I don’t remember the name of the guy leading it. Kind of like buy and hold long-term investors. In any case the results for the company were that it was more… from the two dollars a share it ended up at more than 100 or 200x.
Perhaps even more. It’s too painful for me to do the study. The most profound fact about that is that if all I had done was done nothing.
If I just held on to my shares at eight dollars a share I would have made a lot more than 20 times my original investment, 20 times.
My original analysis was right. All I had to do was sit there and do nothing, and I failed to do that.
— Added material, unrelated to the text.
Simulation summary

With r2SCAN+SOC, we obtain for electron carriers in Ca4PdO6 [R-3c] a thermoelectric power (TEP) at 900 K with doping of 1e+18 per cubic centimetre of -830 μV K⁻¹, a thermoelectric power (TEP) at 900 K with doping of 1e+19 per cubic centimetre of -632 μV K⁻¹, a thermoelectric power (TEP) at 900 K with doping of 1e+20 per cubic centimetre of -434 μV K⁻¹ and a thermoelectric power (TEP) at 900 K with doping of 1e+21 per cubic centimetre of -237 μV K⁻¹. Calculations on p-type transport in CaIr2P2 [P3221] with HSE06+SOC yield a thermoelectric power (TEP) at 900 K with doping of 1e+18 per cubic centimetre of -55 μV K⁻¹, a thermoelectric power (TEP) at 900 K with doping of 1e+19 per cubic centimetre of 81 μV K⁻¹, a thermoelectric power (TEP) at 900 K with doping of 1e+20 per cubic centimetre of 326 μV K⁻¹ and a thermoelectric power (TEP) at 900 K with doping of 1e+21 per cubic centimetre of 161 μV K⁻¹. Calculations on holes in Zn2Sn2As3P [C2] with r2SCAN+SOC (remark: The undoped crystal's own electrons and holes change the coefficient by 10 μV/K or more up to 10¹⁸ per cm³ at 600 K and up to 10¹⁹ at 900 K, and the second set's often at heavier doping and lower temperature too. Those values hang on the gap, and on giving electrons and holes the same relaxation time. r2SCAN usually makes a gap too narrow. HSE06 gives these bands a gap of 0.95 eV) yield a thermoelectric power (TEP) at 900 K with doping of 1e+18 per cubic centimetre of 148 μV K⁻¹, a thermoelectric power (TEP) at 900 K with doping of 1e+19 per cubic centimetre of 425 μV K⁻¹, a thermoelectric power (TEP) at 900 K with doping of 1e+20 per cubic centimetre of 251 μV K⁻¹ and a thermoelectric power (TEP) at 900 K with doping of 1e+21 per cubic centimetre of 107 μV K⁻¹. With r2SCAN+SOC, we obtain for p-type transport in Ag2HfTeO6 [R3] (remark: The undoped crystal's own electrons and holes change the coefficient by 10 μV/K or more up to 10¹⁹ per cm³ at 900 K, and the second set's often at heavier doping and lower temperature too. Those values, of which some even have their sign reversed, hang on the gap, and on giving electrons and holes the same relaxation time. r2SCAN usually makes a gap too narrow. HSE06 gives these bands a gap of 2.31 eV) a thermoelectric power (TEP) at 900 K with doping of 1e+18 per cubic centimetre of -12 μV K⁻¹, a thermoelectric power (TEP) at 900 K with doping of 1e+19 per cubic centimetre of 640 μV K⁻¹, a thermoelectric power (TEP) at 900 K with doping of 1e+20 per cubic centimetre of 462 μV K⁻¹ and a thermoelectric power (TEP) at 900 K with doping of 1e+21 per cubic centimetre of 263 μV K⁻¹. Calculations on holes in Ba5Nb2O9(O2) [C2/c] with r2SCAN+SOC yield a thermoelectric power (TEP) at 900 K with doping of 1e+18 per cubic centimetre of 726 μV K⁻¹, a thermoelectric power (TEP) at 900 K with doping of 1e+19 per cubic centimetre of 528 μV K⁻¹, a thermoelectric power (TEP) at 900 K with doping of 1e+20 per cubic centimetre of 329 μV K⁻¹ and a thermoelectric power (TEP) at 900 K with doping of 1e+21 per cubic centimetre of 122 μV K⁻¹. Calculations on electrons in NiHg4 [Im-3m] with r2SCAN+SOC (remark: The undoped crystal's own electrons and holes change the coefficient by 10 μV/K or more up to 10²¹ per cm³ at 300 K, up to 10²¹ at 600 K and up to 10²¹ at 900 K, and the second set's often at heavier doping and lower temperature too. Those values, of which some even have their sign reversed, hang on the overlap, and on giving electrons and holes the same relaxation time) yield a thermoelectric power (TEP) at 900 K with doping of 1e+18 per cubic centimetre of 5 μV K⁻¹, a thermoelectric power (TEP) at 900 K with doping of 1e+19 per cubic centimetre of 5 μV K⁻¹, a thermoelectric power (TEP) at 900 K with doping of 1e+20 per cubic centimetre of 5 μV K⁻¹ and a thermoelectric power (TEP) at 900 K with doping of 1e+21 per cubic centimetre of 3 μV K⁻¹. With r2SCAN+SOC, we obtain for p-type transport in Sr6Se5S [C2/m] a thermoelectric power (TEP) at 900 K with doping of 1e+18 per cubic centimetre of 669 μV K⁻¹, a thermoelectric power (TEP) at 900 K with doping of 1e+19 per cubic centimetre of 472 μV K⁻¹, a thermoelectric power (TEP) at 900 K with doping of 1e+20 per cubic centimetre of 278 μV K⁻¹ and a thermoelectric power (TEP) at 900 K with doping of 1e+21 per cubic centimetre of 119 μV K⁻¹. With HSE06 hybrid DFT, we obtain for electrons in Er3AlC [Pm-3m] a thermoelectric power (TEP) at 900 K with doping of 1e+18 per cubic centimetre of -26 μV K⁻¹, a thermoelectric power (TEP) at 900 K with doping of 1e+19 per cubic centimetre of -27 μV K⁻¹, a thermoelectric power (TEP) at 900 K with doping of 1e+20 per cubic centimetre of -37 μV K⁻¹ and a thermoelectric power (TEP) at 900 K with doping of 1e+21 per cubic centimetre of -62 μV K⁻¹. Calculations on electron carriers in ScAlWO6 [P-31c] with HSE06+SOC yield a thermoelectric power (TEP) at 900 K with doping of 1e+18 per cubic centimetre of -772 μV K⁻¹, a thermoelectric power (TEP) at 900 K with doping of 1e+19 per cubic centimetre of -573 μV K⁻¹, a thermoelectric power (TEP) at 900 K with doping of 1e+20 per cubic centimetre of -376 μV K⁻¹ and a thermoelectric power (TEP) at 900 K with doping of 1e+21 per cubic centimetre of -182 μV K⁻¹. Calculations on electron carriers in Zr2Pd2AlBi [I-42d] with r2SCAN+SOC (remark: The undoped crystal's own electrons and holes change the coefficient by 10 μV/K or more up to 10¹⁸ per cm³ at 600 K and up to 10¹⁹ at 900 K, and the second set's often at heavier doping and lower temperature too. Those values hang on the gap, and on giving electrons and holes the same relaxation time. HSE06 gives these bands a gap of 0.68 eV) yield a thermoelectric power (TEP) at 900 K with doping of 1e+18 per cubic centimetre of -221 μV K⁻¹, a thermoelectric power (TEP) at 900 K with doping of 1e+19 per cubic centimetre of -315 μV K⁻¹, a thermoelectric power (TEP) at 900 K with doping of 1e+20 per cubic centimetre of -299 μV K⁻¹ and a thermoelectric power (TEP) at 900 K with doping of 1e+21 per cubic centimetre of -132 μV K⁻¹. Calculations on p-type transport in Na2PdP2O7 [C2/c] with HSE06+SOC (remark: The holes are so heavy that they may hop rather than move in bands, which the calculation assumes) yield a thermoelectric power (TEP) at 900 K with doping of 1e+18 per cubic centimetre of 813 μV K⁻¹, a thermoelectric power (TEP) at 900 K with doping of 1e+19 per cubic centimetre of 615 μV K⁻¹, a thermoelectric power (TEP) at 900 K with doping of 1e+20 per cubic centimetre of 416 μV K⁻¹ and a thermoelectric power (TEP) at 900 K with doping of 1e+21 per cubic centimetre of 215 μV K⁻¹. With r2SCAN+SOC, we obtain for p-type transport in BaSr2(PO4)2 [R-3m] a thermoelectric power (TEP) at 900 K with doping of 1e+18 per cubic centimetre of 867 μV K⁻¹, a thermoelectric power (TEP) at 900 K with doping of 1e+19 per cubic centimetre of 669 μV K⁻¹, a thermoelectric power (TEP) at 900 K with doping of 1e+20 per cubic centimetre of 470 μV K⁻¹ and a thermoelectric power (TEP) at 900 K with doping of 1e+21 per cubic centimetre of 271 μV K⁻¹. Calculations on electrons in Ag2HgGeTe4 [I-4] with HSE06+SOC yield a thermoelectric power (TEP) at 900 K with doping of 1e+18 per cubic centimetre of -171 μV K⁻¹, a thermoelectric power (TEP) at 900 K with doping of 1e+19 per cubic centimetre of -193 μV K⁻¹ and a thermoelectric power (TEP) at 900 K with doping of 1e+20 per cubic centimetre of -142 μV K⁻¹. With HSE06+SOC, we obtain for electrons in Ba3CaO4 [Amm2] a thermoelectric power (TEP) at 900 K with doping of 1e+18 per cubic centimetre of -657 μV K⁻¹, a thermoelectric power (TEP) at 900 K with doping of 1e+19 per cubic centimetre of -460 μV K⁻¹, a thermoelectric power (TEP) at 900 K with doping of 1e+20 per cubic centimetre of -272 μV K⁻¹ and a thermoelectric power (TEP) at 900 K with doping of 1e+21 per cubic centimetre of -124 μV K⁻¹. With r2SCAN+SOC, we obtain for electron carriers in PbTi4(PO4)6 [R-3] (remark: The electrons are so heavy that they may hop rather than move in bands, which the calculation assumes) a thermoelectric power (TEP) at 900 K with doping of 1e+18 per cubic centimetre of -900 μV K⁻¹, a thermoelectric power (TEP) at 900 K with doping of 1e+19 per cubic centimetre of -701 μV K⁻¹, a thermoelectric power (TEP) at 900 K with doping of 1e+20 per cubic centimetre of -503 μV K⁻¹ and a thermoelectric power (TEP) at 900 K with doping of 1e+21 per cubic centimetre of -304 μV K⁻¹. Calculations on p-type transport in Ag2Zn3F8 [C2/m] with r2SCAN+SOC (remark: The holes are so heavy that they may hop rather than move in bands, which the calculation assumes) yield a thermoelectric power (TEP) at 900 K with doping of 1e+18 per cubic centimetre of 858 μV K⁻¹, a thermoelectric power (TEP) at 900 K with doping of 1e+19 per cubic centimetre of 660 μV K⁻¹, a thermoelectric power (TEP) at 900 K with doping of 1e+20 per cubic centimetre of 461 μV K⁻¹ and a thermoelectric power (TEP) at 900 K with doping of 1e+21 per cubic centimetre of 262 μV K⁻¹. Calculations on electron carriers in ordered GeTe0.5Se0.5 [Pm] with r2SCAN+SOC (remark: The undoped crystal's own electrons and holes change the coefficient by 10 μV/K or more up to 10¹⁸ per cm³ at 300 K, up to 10¹⁹ at 600 K and up to 10²⁰ at 900 K, and the second set's often at heavier doping and lower temperature too. Those values, of which some even have their sign reversed, hang on the gap, and on giving electrons and holes the same relaxation time. r2SCAN usually makes a gap too narrow. HSE06 gives these bands a gap of 0.11 eV) yield a thermoelectric power (TEP) at 900 K with doping of 1e+18 per cubic centimetre of 47 μV K⁻¹, a thermoelectric power (TEP) at 900 K with doping of 1e+19 per cubic centimetre of 6 μV K⁻¹, a thermoelectric power (TEP) at 900 K with doping of 1e+20 per cubic centimetre of -159 μV K⁻¹ and a thermoelectric power (TEP) at 900 K with doping of 1e+21 per cubic centimetre of -106 μV K⁻¹. With HSE06+SOC, we obtain for p-type transport in BaSn2O3 [Imma] a thermoelectric power (TEP) at 900 K with doping of 1e+18 per cubic centimetre of 625 μV K⁻¹, a thermoelectric power (TEP) at 900 K with doping of 1e+19 per cubic centimetre of 430 μV K⁻¹, a thermoelectric power (TEP) at 900 K with doping of 1e+20 per cubic centimetre of 237 μV K⁻¹ and a thermoelectric power (TEP) at 900 K with doping of 1e+21 per cubic centimetre of 71 μV K⁻¹. With r2SCAN+SOC, we obtain for holes in Ba2CaMoO6 [Fm-3m] a thermoelectric power (TEP) at 900 K with doping of 1e+18 per cubic centimetre of 858 μV K⁻¹, a thermoelectric power (TEP) at 900 K with doping of 1e+19 per cubic centimetre of 660 μV K⁻¹, a thermoelectric power (TEP) at 900 K with doping of 1e+20 per cubic centimetre of 462 μV K⁻¹ and a thermoelectric power (TEP) at 900 K with doping of 1e+21 per cubic centimetre of 263 μV K⁻¹. Calculations on p-type transport in Ca4SiN4 [P21/c] with r2SCAN+SOC (remark: The holes are so heavy that they may hop rather than move in bands, which the calculation assumes) yield a thermoelectric power (TEP) at 900 K with doping of 1e+18 per cubic centimetre of 806 μV K⁻¹, a thermoelectric power (TEP) at 900 K with doping of 1e+19 per cubic centimetre of 608 μV K⁻¹, a thermoelectric power (TEP) at 900 K with doping of 1e+20 per cubic centimetre of 410 μV K⁻¹ and a thermoelectric power (TEP) at 900 K with doping of 1e+21 per cubic centimetre of 213 μV K⁻¹. Calculations on p-type transport in KNbS2 [P63/mmc] with r2SCAN+SOC (remark: The undoped crystal's own electrons and holes change the coefficient by 10 μV/K or more up to 10¹⁸ per cm³ at 900 K, and the second set's often at heavier doping and lower temperature too. Those values hang on the gap, and on giving electrons and holes the same relaxation time. r2SCAN usually makes a gap too narrow. HSE06 gives these bands a gap of 1.29 eV) yield a thermoelectric power (TEP) at 900 K with doping of 1e+18 per cubic centimetre of 411 μV K⁻¹, a thermoelectric power (TEP) at 900 K with doping of 1e+19 per cubic centimetre of 377 μV K⁻¹, a thermoelectric power (TEP) at 900 K with doping of 1e+20 per cubic centimetre of 202 μV K⁻¹ and a thermoelectric power (TEP) at 900 K with doping of 1e+21 per cubic centimetre of 115 μV K⁻¹. With r2SCAN+SOC, we obtain for electrons in AlSiP [R3m] a thermoelectric power (TEP) at 900 K with doping of 1e+18 per cubic centimetre of -695 μV K⁻¹, a thermoelectric power (TEP) at 900 K with doping of 1e+19 per cubic centimetre of -498 μV K⁻¹, a thermoelectric power (TEP) at 900 K with doping of 1e+20 per cubic centimetre of -302 μV K⁻¹ and a thermoelectric power (TEP) at 900 K with doping of 1e+21 per cubic centimetre of -116 μV K⁻¹. Calculations on p-type transport in UO2(SeO3) [P21/m] with r2SCAN+SOC yield a thermoelectric power (TEP) at 900 K with doping of 1e+18 per cubic centimetre of 782 μV K⁻¹, a thermoelectric power (TEP) at 900 K with doping of 1e+19 per cubic centimetre of 584 μV K⁻¹, a thermoelectric power (TEP) at 900 K with doping of 1e+20 per cubic centimetre of 386 μV K⁻¹ and a thermoelectric power (TEP) at 900 K with doping of 1e+21 per cubic centimetre of 194 μV K⁻¹. Calculations on electron carriers in La2Ti2SiO9 [C2/m] with r2SCAN+SOC yield a thermoelectric power (TEP) at 900 K with doping of 1e+18 per cubic centimetre of -733 μV K⁻¹, a thermoelectric power (TEP) at 900 K with doping of 1e+19 per cubic centimetre of -535 μV K⁻¹, a thermoelectric power (TEP) at 900 K with doping of 1e+20 per cubic centimetre of -335 μV K⁻¹ and a thermoelectric power (TEP) at 900 K with doping of 1e+21 per cubic centimetre of -126 μV K⁻¹.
Simulation summary

Calculations on Ba4Mo9S22 (Cm) with r2SCAN+rVV10 yield a magnetic moment per atom of 0.00 μB/atom.
Calculations on KNaMn2P2 (P4/nmm) with DFT (r2SCAN) yield a magnetic moment per atom of 0.00 μB/atom.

So in retrospect did I pay too much for the company? Perhaps at that particular moment. And I bought into the flush of excitement at the merger. And the fact that Lou Simpson had bought a bunch of shares.
And I was… I bought in the midst of enthusiasm but then I doubled down on that mistake by selling it at the wrong time.
I think that many investors right now are waking up to realize that they’ve made the mistake of overpaying. But I think that in many cases that I know of they’ve actually bought into some extraordinary businesses.
And what Charlie Munger says is that often the pain in the markets happen not because of a bad idea because of a bad idea but because of a good idea that was taken too far.